[DO NOT PUBLISH]
IN THE UNITED STATES COURT OF APPEALS
FOR THE ELEVENTH CIRCUIT
________________________ FILED
U.S. COURT OF APPEALS
ELEVENTH CIRCUIT
No. 05-13764
June 12, 2006
Non-Argument Calendar THOMAS K. KAHN
________________________ CLERK
D. C. Docket No. 03-22252-CV-JEM
OFELIA CANALS,
Plaintiff-Appellant,
versus
ARCHDIOCESE OF MIAMI, INC.,
CATHOLIC CHARITIES OF THE ARCHDIOCESE OF MIAMI, INC.,
MIRIAM ROMAN,
LUCIA VICENCIO,
TERESA REVUELTA, et al.,
Defendants-Appellees,
CENTRO MATER, INC., et al.,
Defendants.
________________________
Appeal from the United States District Court
for the Southern District of Florida
_________________________
(June 12, 2006)
Before CARNES, MARCUS and PRYOR, Circuit Judges.
PER CURIAM:
Ofelia Canals appeals the order denying her motion to recuse, which she
filed, pursuant to 28 U.S.C. § 455(a) and (b)(1), after the district court entered
judgments as a matter of law on her claims against six former co-workers, the
Archdiocese of Miami, Inc., Catholic Charities of the Archdiocese of Miami, Inc.,
and Centro Mater, Inc., for violations of the Age Discrimination in Employment
Act and the Florida Whistleblower Act, defamation, and conspiracy.

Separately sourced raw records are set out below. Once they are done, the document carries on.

First-principles data

- V3AuCu [I4mm, #107]: r²SCAN+SOC calculated energy band gap 0.00 eV
- RbSnH [P21/m, #11]: HSE06 lowest optical-branch frequency at the BZ center (negative for an imaginary mode) 58.99 cm-1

First-principles data

With rVV10, we obtain for W2VSe4Te2 [P3m1] a mean atomic volume of 23.6 Å³/atom. Calculations on Pt4SnS10 [No. 12] (at a pressure of 3 GPa) with r2SCAN+D3(BJ) yield a mean atomic volume of 18.2 Å³/atom.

r2SCAN run on rhombohedral Mn4TaSc (R3m, rhombohedral) finished: ρλ along the worst axis = 21.0 ×10⁻¹⁶ Ω m², transport spin polarisation = 60 %
r2SCAN run on tetragonal Zn4MgCa2Ge3 (P-4m2, tetragonal) finished: density of electronic states at εF = 0.20 per eV per atom
r2SCAN run on cubic BiGaZn (F-43m, cubic) finished: localised surface plasmon Q factor (−ε1/ε2) for 633 nm light = 1.1, fraction of incident sunlight absorbed by an opaque specimen = 18 %, visible transmittance T_vis at a film thickness of 10 nm = 17 %, absorptive part ε2 of the interband dielectric function averaged from 800 to 2500 nm = 167
r2SCAN run on cubic Zr4AlS8 (F-43m, cubic) finished: density of electronic states at εF = 0.33 per eV per atom
r2SCAN run on Sr3MnN4 (P1) finished: number of electrons in occupied 3d states per Mn atom = 5.0, occupied Mn 3d band center relative to the Fermi level = -4.48 eV, number of electrons in occupied 2p states per N atom = 4.4, occupied N 2p band center relative to the Fermi level = -3.08 eV
r2SCAN run on tetragonal Ni7TaP2 (I4/mmm, tetragonal) finished: average QTAIM atomic volume of Ta = 12.8 Å³, average QTAIM atomic volume of Ni = 11.3 Å³, average QTAIM atomic volume of P = 13.2 Å³
r2SCAN run on orthorhombic Au5Cu2Pt (Pbam, orthorhombic) finished: average volume per atom = 15.8 A^3/atom
r2SCAN run on rhombohedral YbKS2 (R-3m, rhombohedral) finished: average volume per atom = 25.3 A^3/atom [experimental value: volume = 24.70 Å³/atom (301 K, diffraction)]
r2SCAN run on tetragonal Zn2Ni4La (I4/mmm, tetragonal) finished: reflectance at a wavelength of 450 nm = 56 %, reflectance at a wavelength of 550 nm = 59 %, reflectance at a wavelength of 633 nm = 61 %, reflectance at a wavelength of 650 nm = 62 %
r²SCAN shifted to the HSE06 gap run on monoclinic SbP4O12 (P21, monoclinic) finished: refractive index extrapolated to infinite wavelength = 2.06, ion-clamped dielectric constant = 4.26, RI at 589 nm = 1.42, static electronic birefringence = 0.190, birefringence at 589 nm = 0.145, direct optical absorption onset E_onset at 1 μm⁻¹ = 1.33 eV
HSE06 run on K2VF5·H2O (C2/c) finished: theoretical band gap Eg = 3.58 eV
r2SCAN run on cubic Ga12NiHo4 (Im-3m, cubic) finished: C11 = 167 GPa, C12 = 48.4 GPa, C44 = 61.5 GPa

Calculated properties

At the r²SCAN level, the (100) surface of PbPtS in P213 shows a surface energy of 0.72 J/m².
According to r²SCAN, C16 Zr₂Ni(111) (non-spin-polarized) has a surface energy of 1.97 J/m².
According to r²SCAN, Fe₄Ir(121) in I4/m has a work function of 4.91 eV.
According to an optimally tuned hybrid (PBE-based), Zn₂VN₃ in Cmc2₁ has a tuned share of exact exchange at short range of 14.6 % and a spread of the Wannier function that it's tuned on of 1.72 Å².
According to rev-vdW-DF2, BiGa₇Se₂₀ in Cm has a density of 5.22 g/cm³ and an energy above competing phases of 49 meV/atom.
At the r2SCAN+rVV10 level, NbF₄ in I4/mmm shows a formation energy of -3.25 eV per atom.
At the the study of doping limits (r2SCAN+rVV10, against HSE06's band edges) level, CuIn₅Te₈ in C2 shows a n-type doping limit below the conduction-band bottom of 0.034 eV and a p-type doping limit above the valence-band top of 0.15 eV.
According to r²SCAN, ErSbO₄ in P1̄ (remark: 4f moments left out) has a net magnetic moment of 0.00 μB per atom.
According to r²SCAN, Zr2ReFe3 in R-3m has a bulk modulus of 159 GPa.
According to r²SCAN, Rb₂ZnGeTe₄(110) in I4̄2m has a surface energy of 0.18 J/m².
According to the study of a defect (r2SCAN, against HSE06's band edges), an Oᵢ center in GaAl₃O₆ in P1̄ has a defect's formation energy in mid-gap, under the growth that favours it of 3.44 eV and an interstitial's formation energy in mid-gap, from its element of 2.34 eV.
At the r2SCAN+rVV10 level, BiZr₂NbO₈ in P1̄ shows a shear modulus of 69 GPa and a Young's modulus of 179 GPa.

Computed values

Compound, Symmetry, Case, Method, Result
LaMn2O5 (lanthanum manganese oxide), Pbam, T/K = 600, r2SCAN+U, "lattice thermal conductivity (kL) 5.3 W/mK; isotopically pure lattice thermal conductivity 5.3 W/mK; lattice thermal conductivity at a crystallite size of 100 nm 3.7 W/mK; lattice thermal diffusivity αL 1.7 mm²/s; heat capacity at constant volume (Cv) 3.19 MJ/(m³ K); anharmonic linewidth/frequency (heat-capacity-weighted, %) 2.3"
Ca3PtO6 (calcium platinum oxide), R-3, -, r²SCAN, vibrational free energy at 50 K 60 meV/atom; vibrational free energy at 100 K 59 meV/atom; vibrational free energy at 200 K 50 meV/atom; vibrational free energy at 298 K 33 meV/atom; vibrational free energy at 600 K -56 meV/atom; vibrational free energy at 1000 K -230 meV/atom
BaGaON, Pca21, -, r²SCAN, na 2.129; refractive index nb (E ∥ b) 2.197; refractive index for polarisation parallel to the c-axis 2.164
BAsO3, P-1, -, r2SCAN+rVV10, mean on-site interatomic force constant (IFC) for B 605 N/m; mean on-site interatomic force constant (IFC) for As 388 N/m; mean on-site interatomic force constant (IFC) for O 348 N/m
Calculated properties

optB88-vdW gives CsTlTcFCl5 in Imm2, No. 44 (remark: doubtful: it includes the strain energy of another functional's geometry) an enthalpy of mixing ΔH_mix from the I4mm end members Cs2TcFCl5 and Tl2TcFCl5 of 4.846 meV atom⁻¹.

DFT results

formula & space group & case & method & result & experiment \\
\hline
Al2GaBN4 & Pm & - & PBE & lowest optical phonon at the zone centre (negative if imaginary) -158.2 cm⁻¹; mean electronic relative permittivity 5.058; long-wavelength refractive index (mean over directions) 2.249 & - \\
Sn2Ni3Ag2 & C2/m & - & PBE & volume 17.6 Å³ per atom & - \\
MoW & Cmmm & -1.5% equibiaxial strain in (001) & PBEsol & density of states within about 0.2 eV of the Fermi level 0.535 states/eV per atom; mean Fermi velocity 7.913 10⁵ m/s; mean in-plane stress, positive in tension -8.331 GPa & - \\
Sc3InN4 & C2/m & +2.25% biaxial strain in the (001) plane & PET-OMat-S (machine-learned potential) & volume 12.3 Å³ per atom & - \\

On appeal,
Canals argues that Judge Jose Martinez of the United States District Court for the
Southern District of Florida should have recused himself based on his position as a
Eucharistic Minister.1 We affirm.
We review a district court’s denial of a motion for recusal for abuse of
discretion. United States v. Bailey, 175 F.3d 966, 968 (11th Cir.1999). Under the
abuse of discretion standard, we “will affirm a district judge’s refusal to recuse
himself unless we conclude that the impropriety is clear and one which would be
recognized by all objective, reasonable persons.” Id.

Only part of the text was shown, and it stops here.